■ Work to complete
Scan the records for lines with the word "plane", and copy every such line.
<<<<
Computed values

Formula, Space group, System, Functional, Result, experiment
rhombohedral europium(II) carbonate, No. 160, -, PBE, unit-cell edge length a 5.147 Å; c-axis length 8.641 Å; crystallographic density Dx 5.327 g/cc; mean nearest-neighbor separation 1.551 Å; minimum distance from C to its nearest neighbors 1.299 Å; longest C bond length in the first coordination shell 1.299 Å, -
orthorhombic manganese disulfide, No. 58, -, PBEsol, unit-cell edge length a 4.626 Å; b lattice parameter 5.480 Å; c-axis length 3.186 Å; crystallographic density Dx 4.896 g/cc; mean nearest-neighbor separation 2.207 Å, "MnS2 (hauerite, Pa-3): density = 3.46 g/cm³ (from specific gravity)"
Au2CuIn3Sn6, Cm, -, PBEsol, unit-cell edge length a 23.66 Å; b lattice parameter 4.329 Å; c-axis length 5.794 Å; crystallographic density Dx 8.475 g/cc; mean nearest-neighbor separation 2.785 Å; β (conventional cell) 90.92 deg, -
ZrMo5N6, C2/m, -, r2SCAN, unit-cell edge length a 14.99 Å; b lattice parameter 2.903 Å; c-axis length 5.723 Å; crystallographic density Dx 8.736 g/cc; mean nearest-neighbor separation 2.164 Å; β (conventional cell) 90.12 deg, -
trigonal WHf₂SiO₈, No. 156, P = 2 GPa, PBEsol, unit-cell edge length a 5.843 Å; c-axis length 10.13 Å; crystallographic density Dx 3.865 g/cc; mean nearest-neighbor separation 1.767 Å; minimum distance from W to its nearest neighbors 1.845 Å; longest W bond length in the first coordination shell 1.865 Å, -
AuBe5-type ZrCu₅, -, -, PBEsol, unit-cell edge length a 6.796 Å; crystallographic density Dx 8.655 g/cc; mean nearest-neighbor separation 2.531 Å, a = 6.87 Å
cubic calcium zirconate, No. 221, -, PBEsol, unit-cell edge length a 4.095 Å; crystallographic density Dx 4.335 g/cc; mean nearest-neighbor separation 2.217 Å; minimum distance from Ca to its nearest neighbors 2.896 Å; longest Ca bond length in the first coordination shell 2.896 Å, "a = 4.02 Å (diffraction); CaZrO3 (perovskite type, Pnma): density = 4.621 g/cm³ (X-ray cell volume)"
KNbH3, Pm-3m, +1% biaxial strain in the (111) plane, PBE, unit-cell edge length a 4.004 Å; crystallographic density Dx 3.494 g/cc; mean nearest-neighbor separation 2.165 Å; minimum distance from H to its nearest neighbors 2.002 Å; longest H bond length in the first coordination shell 2.002 Å; strain perpendicular to the (111) plane -0.501 %, -
tetragonal VTaC₂, No. 123, -, PBE, unit-cell edge length a 3.078 Å; c-axis length 4.333 Å; crystallographic density Dx 10.35 g/cc; mean nearest-neighbor separation 2.167 Å, -
monoclinic La₃Sc₂N₅, No. 12, P = 6 GPa, PBEsol, unit-cell edge length a 11.66 Å; b lattice parameter 3.416 Å; c-axis length 8.488 Å; crystallographic density Dx 6.526 g/cc; mean nearest-neighbor separation 2.321 Å, -
orthorhombic ZrGeTe₄, No. 36, -, r²SCAN+D3(BJ), unit-cell edge length a 4.006 Å; b lattice parameter 16.16 Å; c-axis length 11.06 Å; crystallographic density Dx 6.256 g/cc; mean nearest-neighbor separation 2.732 Å; minimum distance from Ge to its nearest neighbors 2.682 Å, "a = 3.986, b = 15.95, c = 11.021 Å (orthorhombic layered, single crystal XRD, on the paper's own axes)"
GdCo6Ni3As5, P63/mmc, -, PBE+U, unit-cell edge length a 6.910 Å; c-axis length 10.33 Å, -
tetragonal Ga₄PBi₂Sb, No. 121, P = 2 GPa, PBEsol, unit-cell edge length a 5.960 Å; c-axis length 11.98 Å; crystallographic density Dx 6.633 g/cc; mean nearest-neighbor separation 2.480 Å; minimum distance from Bi to its nearest neighbors 2.666 Å; longest Bi bond length in the first coordination shell 2.666 Å, -
monoclinic K₆Cr₂O₇, No. 14, -, PBE+U, unit-cell edge length a 6.626 Å; b lattice parameter 9.224 Å; c-axis length 11.34 Å; β (conventional cell) 123.7 deg, -
orthorhombic MgZnGeO₄, No. 74, "ε_[100] = -2%, uniaxial", PBEsol, unit-cell edge length a 5.756 Å; b lattice parameter 5.889 Å; c-axis length 8.664 Å; crystallographic density Dx 5.118 g/cc; mean nearest-neighbor separation 1.932 Å; minimum distance from O to its nearest neighbors 1.877 Å, -
GaAlN2, Cm, +2% biaxial strain in the (001) plane, PBE, unit-cell edge length a 11.88 Å; b lattice parameter 3.237 Å; c-axis length 7.429 Å; crystallographic density Dx 4.510 g/cc; mean nearest-neighbor separation 1.937 Å; minimum distance from Ga to its nearest neighbors 1.961 Å, -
>>>>
■ Task answer
KNbH3, Pm-3m, +1% biaxial strain in the (111) plane, PBE, unit-cell edge length a 4.004 Å; crystallographic density Dx 3.494 g/cc; mean nearest-neighbor separation 2.165 Å; minimum distance from H to its nearest neighbors 2.002 Å; longest H bond length in the first coordination shell 2.002 Å; strain perpendicular to the (111) plane -0.501 %, -
GaAlN2, Cm, +2% biaxial strain in the (001) plane, PBE, unit-cell edge length a 11.88 Å; b lattice parameter 3.237 Å; c-axis length 7.429 Å; crystallographic density Dx 4.510 g/cc; mean nearest-neighbor separation 1.937 Å; minimum distance from Ga to its nearest neighbors 1.961 Å, -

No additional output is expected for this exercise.